You juggle effortlessly two ideas close to my researcher’s heart: machine learning and functional programming (though I’ve never implemented ML in FP, but I reckon there’s plenty of opportunity here).
So if I understand correctly, your AD library requires (invertible,terminating) functions with known Jacobians as respectively the first and second argument to lift1 (how is the operator that maps a manifold to its tangent bundle called?)
Moreover, where can I find some MWEs of your AD library? I’ve cabal installed it, for the time being

10. Dominic Steinitz

I am not sure to whom you are addressing your comment. The AD library was written by (I think) Edward Kmett and Barak Pearlmutter. I just used it in my blog article on Extended Kalman Filters (https://idontgetoutmuch.wordpress.com/2014/09/09/fun-with-extended-kalman-filters-4/). I have probably used it in other places. I don’t think the functions need to be invertible just differentiable. Hope this helps.

Way back in the day Pearlmutter and Siskind had written a ton of beautiful papers on “Lambda the Ultimate Backpropagator”, etc.

Pearlmutter and Siskind had used a fresh tag supply to get this safety in stalingrad, their compiler for a scheme-like with built-in AD. Björn’s adaptation let them approximate this in Haskell at least in a setting where the combinators are properly nested. Some things like ‘flip grad’ ceased to be well-typed, so some flexibility was lost, and rank-n types can be more painful to work with, but correctness was preserved.

Somewhere along the way Conal Elliott wrote a nice article on Beautiful Differentiation describing forward mode, packaging up the sort of folklore of the time on AD.

Barak Pearlmutter wrote “fad” with Bjorn Buckwalter and Jeffrey Mark Siskind, which worked on a lazy forward mode derivative tower. The difference between Barak et al. and Conal’s encoding is that Björn had borrowed a trick from an article by Chung-Chieh Shan on his blog to avoid perturbation/sensitivity confusion problems.

I build a reverse mode AD library “rad” based loosely on its API, and stole Björn’s trick for using quantifiers to “brand” your infinitesimals in response to a stack overflow question. To do this I used Andy Gill’s work on “observable sharing” from Kansas Lava, so my reverse mode was rather non-standard and instead based on a topological sort of the graph rather than a linear tape.

I then went off and built a framework for doing reverse mode via tapes (Wengert lists), various sparse and dense variants on forward mode, etc. hiding the choice of mode behind the quantifier Chung-Chieh introduced.

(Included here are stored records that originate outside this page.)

DFT results

| Compound | System | Functional | Remark | Result |
|---|---|---|---|---|
| Al in place of Ge at the interface of NiGe(212) on Ge(001) | 0.78×10¹⁴ per cm² | r2SCAN meta-GGA | the contact is strongly strained; an idealized interface; this method failed its lab check | interface segregation energy E_seg with respect to bulk Ge -0.88 eV; segregation energy E_seg from the NiGe interior -0.20 eV |
| In0.5Ga0.5As on InP(001) with H incorporated interstitially at the interface | 2D concentration of 1.43×10¹⁴ atoms per cm² | HSE06 hybrid DFT | - | segregation energy E_seg from the InP interior 0.00 eV; segregation energy E_seg from the In0.5Ga0.5As interior 0.04 eV; partitioning energy (bulk In0.5Ga0.5As minus bulk InP) -0.03 eV |
| As in place of Si at the interface of SiO2 on Si(111), graded model | 1.95×10¹⁴ per cm² | r2SCAN meta-GGA | a nearly equal site gives another shift; an idealized interface; this method failed its lab check | interface segregation energy E_seg with respect to bulk Si -0.01 eV |
| interfacial P_Ge or P_Si defect in the Ge/Si(001) heterostructure | 2D concentration of 0.84×10¹⁴ atoms per cm² | r2SCAN meta-GGA | - | interface segregation energy E_seg with respect to bulk Si 0.04 eV; interface segregation energy E_seg with respect to bulk Ge -0.25 eV |
| Sn in place of Si at the interface of β-Si3N4 on Si(111) | 1.95×10¹⁴ per cm² | HSE06 hybrid DFT | a nearly equal site gives another shift; an idealized interface; this method failed its lab check | interface segregation energy E_seg with respect to bulk Si -0.42 eV; segregation energy E_seg from the β-Si3N4 bulk to the interface -3.78 eV; dopant transfer energy from bulk silicon to bulk β-Si3N4 3.36 eV; upward shift of the Si3N4 band edges relative to silicon caused by the dopant 0.00 eV |
| P in place of Sb at the interface of InAs on GaSb(001) | 1.33×10¹⁴ per cm² | HSE06 hybrid DFT | - | segregation energy E_seg from the GaSb interior -0.11 eV; change in the band discontinuities ΔE_v and ΔE_c (InAs minus GaSb) 0.02 eV |
| Al-for-Si substitution at the rough interface of SiO2 with (001)-oriented Si | 2D concentration of 0.42×10¹⁴ atoms per cm² | r2SCAN meta-GGA | a nearly equal site gives another shift; an idealized interface; this method failed its lab check | interface segregation energy E_seg with respect to bulk Si -0.88 eV |
| GaAs on Ge(001) with Bi incorporated on Ge sites at the interface | 2D concentration of 0.78×10¹⁴ atoms per cm² | r2SCAN meta-GGA | - | interface segregation energy E_seg with respect to bulk Ge 0.00 eV |
| NiGe(101)/Ge(111), H interstitial at the interface | 2D concentration of 1.79×10¹⁴ atoms per cm² | HSE06 hybrid DFT | an idealized interface; the same calculation in r2SCAN failed its lab check | interface segregation energy E_seg with respect to bulk Ge -1.70 eV; segregation energy E_seg from the NiGe interior -0.69 eV; partition energy ΔE_part (NiGe − Ge) -1.01 eV |
| TiSi(111)/Si(001) junction with La replacing Ti at the interface | 2D concentration of 1.12×10¹⁴ atoms per cm² | r2SCAN meta-GGA | an idealized interface; this method failed its lab check | segregation energy E_seg from the TiSi interior -3.00 eV; change in n-type Schottky barrier height (doped − undoped) -0.02 eV |
| Sc in place of Ni at the interface of NiSi(101) on Si(111) | 1.95×10¹⁴ per cm² | HSE06 hybrid DFT | another sort of site lies lower; a lone dopant may differ; an idealized interface; the same calculation in r2SCAN failed its lab check | segregation energy E_seg from the NiSi interior -2.03 eV; change in n-type Schottky barrier height (doped − undoped) -0.13 eV |
| Pt_Ti substitutional defect at the C54 TiSi2(010)/Si(001) interface | 2D concentration of 0.67×10¹⁴ atoms per cm² | r2SCAN meta-GGA | another sort of site lies lower; the contact is strongly strained; an idealized interface; this method failed its lab check | difference in dopant formation energy, interface minus bulk C54-TiSi2 -0.95 eV |
| Sb in place of Si at the interface of NiSi(001) on Si(001) | 1.12×10¹⁴ per cm² | HSE06 hybrid DFT | the contact is strongly strained; the reference site may not be converged; a lone dopant may differ; an idealized interface; the same calculation in r2SCAN failed its lab check | interface segregation energy E_seg with respect to bulk Si -1.29 eV; segregation energy E_seg from the NiSi interior -1.60 eV; partition energy ΔE_part (NiSi − Si) 0.31 eV |
| NiSi(101)/Si(111), O interstitial at the interface | 2D concentration of 0.97×10¹⁴ atoms per cm² | r2SCAN meta-GGA | another sort of site lies lower; an idealized interface; this method failed its lab check | interface segregation energy E_seg with respect to bulk Si -0.58 eV; segregation energy E_seg from the NiSi interior -3.17 eV; change in n-type Schottky barrier height (doped − undoped) -0.01 eV |
| As in place of Si at the interface of WSi2(110) on Si(111) | 1.95×10¹⁴ per cm² | r2SCAN meta-GGA | the contact is strongly strained; an idealized interface; this method failed its lab check | interface segregation energy E_seg with respect to bulk Si -0.59 eV; segregation energy E_seg from the WSi2 interior -1.51 eV; partition energy ΔE_part (WSi2 − Si) 0.93 eV |
| Na as an interstitial at the interface of Si on Si0.75Ge0.25(001) | 1.66×10¹⁴ per cm² | r2SCAN meta-GGA | the alloy is an ordered stand-in | segregation energy E_seg from the Si0.75Ge0.25 interior 0.01 eV; interface segregation energy E_seg with respect to bulk Si -0.15 eV; energy to move the impurity from the Si0.75Ge0.25 interior to the silicon interior 0.16 eV |
| interfacial antimony impurity on silicon lattice sites, PdSi(001) on Si(111) | 2D concentration of 1.3×10¹⁴ atoms per cm² | HSE06 hybrid DFT | the reference site may not be converged; an idealized interface; the same calculation in r2SCAN failed its lab check | interface segregation energy E_seg with respect to bulk Si -1.05 eV; segregation energy E_seg from the PdSi interior -0.77 eV; partition energy ΔE_part (PdSi − Si) -0.28 eV |
| Sb_As at the In0.25Ga0.75As/GaAs(001) interface | 2D concentration of 1.56×10¹⁴ atoms per cm² | HSE06 hybrid DFT | - | segregation energy E_seg from the GaAs interior 0.00 eV; segregation energy E_seg from the In0.25Ga0.75As interior -0.03 eV; partitioning energy (bulk In0.25Ga0.75As minus bulk GaAs) 0.03 eV; change in the band discontinuities ΔE_v and ΔE_c (In0.25Ga0.75As minus GaAs) 0.00 eV |
| substitutional N on the C site at the Ti(0001)/4H-SiC(0001) interface | 2D concentration of 3.05×10¹⁴ atoms per cm² | HSE06 hybrid DFT | the reference site may not be converged; an idealized interface; the same calculation in r2SCAN failed its lab check on Si and Ge | dopant energy at the interface minus that in bulk 4H-SiC -0.95 eV |
| interfacial nitrogen impurity on silicon lattice sites, Ti5Si3(10-11) on Si(001) | 2D concentration of 1.69×10¹⁴ atoms per cm² | r2SCAN meta-GGA | another sort of site lies lower; the contact is strongly strained; an idealized interface; this method failed its lab check | interface segregation energy E_seg with respect to bulk Si -4.53 eV; segregation energy E_seg from the Ti5Si3 interior -3.57 eV; partition energy ΔE_part (Ti5Si3 − Si) -0.96 eV |
| Zn replacing Al, Ga or In at the interface of In0.5Al0.5As grown on (001) In0.5Ga0.5As | 2D concentration of 1.44×10¹⁴ atoms per cm² | HSE06 hybrid DFT | - | segregation energy E_seg from the In0.5Ga0.5As interior 0.03 eV; segregation energy E_seg from the In0.5Al0.5As interior -0.14 eV; partitioning energy (bulk In0.5Al0.5As minus bulk In0.5Ga0.5As) 0.17 eV |
| B in place of Si at the interface of TiN(001) on Si(001) | 1.35×10¹⁴ per cm² | HSE06 hybrid DFT | an idealized interface; the same calculation in r2SCAN failed its lab check | interface segregation energy E_seg with respect to bulk Si -0.71 eV |
| Zn incorporated on Al or Ga sites at the Al0.25Ga0.75As/GaAs(001) heterojunction interface | 2D concentration of 1.56×10¹⁴ atoms per cm² | r2SCAN meta-GGA | - | segregation energy E_seg from the GaAs interior 0.02 eV; segregation energy E_seg from the Al0.25Ga0.75As interior -0.05 eV; partitioning energy (bulk Al0.25Ga0.75As minus bulk GaAs) 0.07 eV |
| GaP on Si(001) with Sn incorporated on Si sites at the interface | 2D concentration of 1.69×10¹⁴ atoms per cm² | r2SCAN meta-GGA | - | interface segregation energy E_seg with respect to bulk Si -0.09 eV; change in ΔE_v and ΔE_c (GaP − Si) 0.03 eV |
| substitutional Zn on Ge or Si sites at the Si0.5Ge0.5/Si(001) interface | 2D concentration of 1.69×10¹⁴ atoms per cm² | HSE06 hybrid DFT | the alloy is an ordered stand-in | interface segregation energy E_seg with respect to bulk Si -0.52 eV; segregation energy E_seg from the Si0.5Ge0.5 interior 0.07 eV; partition energy ΔE_part (Si0.5Ge0.5 − Si) -0.59 eV |
| Sn substituting for Si at the C49-TiSi2(010)/Si(001) interface | 2D concentration of 0.84×10¹⁴ atoms per cm² | r2SCAN meta-GGA | the contact is strongly strained; an idealized interface; this method failed its lab check | interface segregation energy E_seg with respect to bulk Si -0.28 eV; energy change on moving the dopant from bulk C49-TiSi2 to the interface -1.52 eV |
| GaAs on Ge(110) with C incorporated on Ge sites at the interface | 2D concentration of 0.73×10¹⁴ atoms per cm² | r2SCAN meta-GGA | - | interface segregation energy E_seg with respect to bulk Ge -0.22 eV; change in ΔE_v and ΔE_c (GaAs − Ge) 0.02 eV |
| Se in place of Si at the interface of NiSi(212) on Si(001) | 1.69×10¹⁴ per cm² | r2SCAN meta-GGA | the contact is strongly strained; an idealized interface; this method failed its lab check | interface segregation energy E_seg with respect to bulk Si -1.42 eV; segregation energy E_seg from the NiSi interior -1.32 eV; partition energy ΔE_part (NiSi − Si) -0.10 eV |
| S substituting for Ge or Si at the NiSi0.5Ge0.5(010)/Si0.5Ge0.5(001) interface | 2D concentration of 1.62×10¹⁴ atoms per cm² | HSE06 hybrid DFT | a lone dopant may differ; an idealized interface; the same calculation in r2SCAN failed its lab check | segregation energy E_seg from the Si0.5Ge0.5 interior -1.54 eV; segregation energy E_seg from the NiSi0.5Ge0.5 interior -0.64 eV; partitioning energy (bulk NiSi0.5Ge0.5 minus bulk Si0.5Ge0.5) -0.90 eV; change in n-type Schottky barrier height (doped − undoped) -0.01 eV |
| interfacial germanium impurity on silicon lattice sites, NiSi(101) on Si(111) | 2D concentration of 1.95×10¹⁴ atoms per cm² | HSE06 hybrid DFT | an idealized interface; the same calculation in r2SCAN failed its lab check | interface segregation energy E_seg with respect to bulk Si -0.04 eV; segregation energy E_seg from the NiSi interior -0.40 eV; partition energy ΔE_part (NiSi − Si) 0.36 eV; change in n-type Schottky barrier height (doped − undoped) 0.00 eV |
| interstitial O atom at the Si0.5Ge0.5-on-Si(001) interface | 2D concentration of 0.84×10¹⁴ atoms per cm² | r2SCAN meta-GGA | the alloy is an ordered stand-in | interface segregation energy E_seg with respect to bulk Si -0.07 eV; segregation energy E_seg from the Si0.5Ge0.5 interior 0.04 eV; change in ΔE_v and ΔE_c (Si0.5Ge0.5 − Si) 0.01 eV |
| TiN(001)/InP(001) interface with Mg substituted for In | 2D concentration of 0.72×10¹⁴ atoms per cm² | r2SCAN meta-GGA | a nearly equal site gives another shift; the reference site may not be converged; an idealized interface; this method failed its lab check on Si and Ge | segregation energy E_seg from the InP interior -0.47 eV |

Anthony Cowley helped me scale the “ad” package up to hundreds of thousands of variables to better support his work on computer vision and motion planning for robots.

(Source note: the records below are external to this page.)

Answer: nearest-neighbour Ga–Te distance, charge state 0 2.60 angstrom and Ga dopant offset from the lattice site at q = 0 0.83 angstrom

Q: What does DFT (r2SCAN) give for an O atom (bonded to 2 In and 2 Ga; 2.61 Å from the defect) at an O vacancy (charge 0; the missing O was bonded to 1 In and 3 Ga; nearest metals In at 1.8 Å, Ga at 1.9 Å, Ga at 2.3 Å, Ga at 2.3 Å and Ga at 3.2 Å) in amorphous In-Ga-O with In:Ga = 1:2 (remark: not checked against measurements; a learned potential made the glass; with the core hole its sign may differ)?
A: The initial-state chemical shift of the O 1s binding energy from its mean in the defect-free film is 0.55 eV and the O 1s BE shift (initial state only, same atom, defective minus pristine) is 0.29 eV.

Q: What does transition-state theory on rev-vdW-DF2//r2SCAN+rVV10 give for tetrakis(dimethylamido)hafnium adsorbed on bare C54-TiSi2(001) (1.57 nm² cell) (remark: not checked against measurements; the slab has a lower form)?
A: The Arrhenius activation energy of molecular desorption at 250 °C is 3.09 eV, the 150 °C rate constant for desorption as the intact molecule, as log10(k/s⁻¹) is -13.1, the 250 °C rate constant for desorption as the intact molecule, as log10(k/s⁻¹) is -6.0, the 350 °C rate constant for desorption as the intact molecule, as log10(k/s⁻¹) is -1.3 and the 450 °C rate constant for desorption as the intact molecule, as log10(k/s⁻¹) is 2.1.

Q: What does r2SCAN-D4/SMD//B3LYP-D4 with 12 explicit outer waters give for SO$_4$²⁻ binding to [Ru(H$_2$O)$_6$]³⁺ in water to give [Ru(SO$_4$)(H$_2$O)$_5$]⁺ with release of H$_2$O (ligand, in any protonation state: sulfate) (remark: the same calculation in ωB97M-V/SMD missed its lab check; the method's mean absolute error on like measurements is 1.9 log units; a structure keeps a stray imaginary mode)?
A: The base-10 logarithm of the binding constant K at 25 °C is 5.2.

Task: estimate the RPBE//rev-vdW-DF2 result for an adlayer of acac on Si-terminated CoSi2(111) (1.12 nm² cell, acac: acetylacetonate) (remark: not checked against measurements; the surface itself rearranges; the thin slab's top layer has slid).
Answer: average formation energy per adsorbate at a coverage of 4.5 nm⁻², relative to gas-phase CH$_4$, H$_2$O and H$_2$ 7.15 eV and average formation energy per adsorbate at a coverage of 5.4 nm⁻², relative to gas-phase CH$_4$, H$_2$O and H$_2$ 7.65 eV

Q: What does rev-vdW-DF2 give for rutile-type VF$_2$ (remark: has imaginary modes; open d shells are described poorly without a U; only collinear orders in a small cell were searched)?
A: The net magnetic moment per f.u. is 0.00 μ_B and the largest atomic magnetic moment is 2.65 μ_B.

Task: estimate the HSE06 at r2SCAN's lattice result for the carbon-boron pair (CO–BSi) in low quartz (SiO$_2$) (charge +1, C1 symmetry, local vibrational mode: the highest of 4, mainly a stretch of O-C) (remark: its lab check passed, but had no case like this).
Answer: ω$_{harm}$ 1563 1/cm

Q: What does r2SCAN ΔSCF on r2SCAN+rVV10 geometries give for a Ga atom (in C2H5Ga; bonded to C, and to O and 2 Ir of the surface) of reacted GaEt3 (split into C2H5Ga (on Ir and O), C2H5 (on O) and C2H5 (on Ir)) on Ir(111), with a quarter layer of O in fcc hollows (2×2) (coverage 0.98 per nm²) (remark: its lab check passed, but had no case like this; its calibration, in a metal, may not carry over; other products may be lower)?
A: The binding energy E$_b$ of the gallium 2p3/2 level with respect to the Fermi energy after calibration to one experimental line is 1116.08 eV.

Q: What does HSE06 on r2SCAN geometries give for an H atom (neighbours Ga at 1.57 Å (which has 3 O), Zn at 2.10 Å (3 O); nearest O at 2.36 and 2.58 Å) at an O vacancy holding two H (charge 0; as two H on metals; the missing O was bonded to 1 In, 1 Ga and 2 Zn; nearest metals In at 1.9 Å, Zn at 2.4 Å, Zn at 2.4 Å, Ga at 2.7 Å and Zn at 3.4 Å) in a-In–Ga–Zn–O with cation ratio In:Ga:Zn = 1:1:2 (remark: such values missed their lab check, which had only other elements; a learned potential made the glass; includes a lasting rearrangement of the glass)?
A: The ²H quadrupole coupling constant C_Q is 0.067 MHz and the quadrupole asymmetry parameter η is 0.16.

Task: estimate the transition-state theory on rev-vdW-DF2//r2SCAN+rVV10 result for the reaction Hf(NMe2)4 → HfC8H24N4(H)* (in which the surface's O-H bond parts, with what it took from the surface in brackets; Hf(NMe2)4 = tetrakis(dimethylamido)hafnium) at a full inhibitor layer of hexamethyldisilazane (bound by SiMe3(NHSiMe3) + H* → SiC3H9* + SiC3H11N; 2.5 per nm²) on amorphous HfO$_2$ with 6.7×10¹⁴ OH/cm² (1.19 nm² slab cell, gas phase at 10 Pa) (remark: not checked against measurements; one patch of a glass that a learned potential made; with estimated vibrations).
Answer: Arrhenius E$_a$ of the reaction from the adsorbed state at 250 °C 0.35 eV, common logarithm of the forward reaction rate coefficient (per second, from the adsorbed state) at 250 °C 7.5 and log10(forward TOF / s⁻¹) at 250 °C, without the back reaction -4.7

Task: estimate the a collision-limit estimate on PBE0-D3(BJ) with Lindemann falloff result for the gas-phase reaction CH3N(CH3)CHO → CH3N(CH3)CO + H (remark: not checked against measurements).
Answer: log10 of the upper limit to the rate constant in s⁻¹ at 300 °C in 100 Pa of N$_2$ -17.8

Task: estimate the r2SCAN+rVV10//rev-vdW-DF2 result for the sublimation 1/2 Ga2(NMe2)4(Me)2(s) → GaC5H15N2(g) (molecular crystal, space group P21/c, 4 formula units per primitive cell, an ordered model of a disordered crystal) (remark: the same calculation in rev-vdW-DF2 missed its lab check on differences between like compounds).
Answer: vibrationless sublimation energy Δ$_{sub}$E at 0 K 148.5 kJ/mol and enthalpy change on sublimation at 298 K 143.2 kJ/mol

Q: What does DFT (r2SCAN) give for one impact of a neutral 15 eV Ar atom on bare Mo(110) surface (incident along the normal, on a line that passes 0.87 Å from Mo at the top and 0.84 Å from Mo 2.1 Å below the top, slab at 0 K, at the moment of the greatest force on the projectile) (remark: not checked against measurements; one trajectory, not a mean)?
A: The potential energy change ΔE$_{pot}$ from the resting slab and far-off projectile is 9.68 eV.

Task: estimate the DFT (r2SCAN) result for an O atom (bonded to 1 In, 1 Ga and 1 Zn; 3.79 Å from the defect) at interstitial H (charge -1; as H on metal; nearest metals Ga at 1.6 Å, Ga at 2.0 Å, Zn at 2.6 Å, Zn at 3.1 Å and In at 3.3 Å) in amorphous In-Ga-Zn oxide (In:Ga:Zn = 2:1:3) (remark: not checked against measurements; a learned potential made the glass; usually not the lowest form at this charge; without the cell's charged background, about 0.2 eV higher per unit of positive charge; with the core hole its sign may differ).
Answer: initial-state chemical shift of the O 1s binding energy from its mean in the defect-free film -0.83 eV and O 1s BE shift (initial state only, same atom, defective minus pristine) -0.15 eV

However, the decision of how to “hide the mode” ultimately turned out to be limiting the end user’s ability to define new primitive numeric operations, so we redesigned the library and ad 4 was released after a considerable overhaul by me and Alex Lang.

12. Invertability is definitely not required. Termination is only required if you look at it.😉

13. mekwasabi

thank you Dominic and Edward for the clarifications and inspiring work.

Unfortunately I cannot get these examples to work due to a build error in one of random-fu’s dependencies ( I already filed a bug report), but I will soon try the AD library.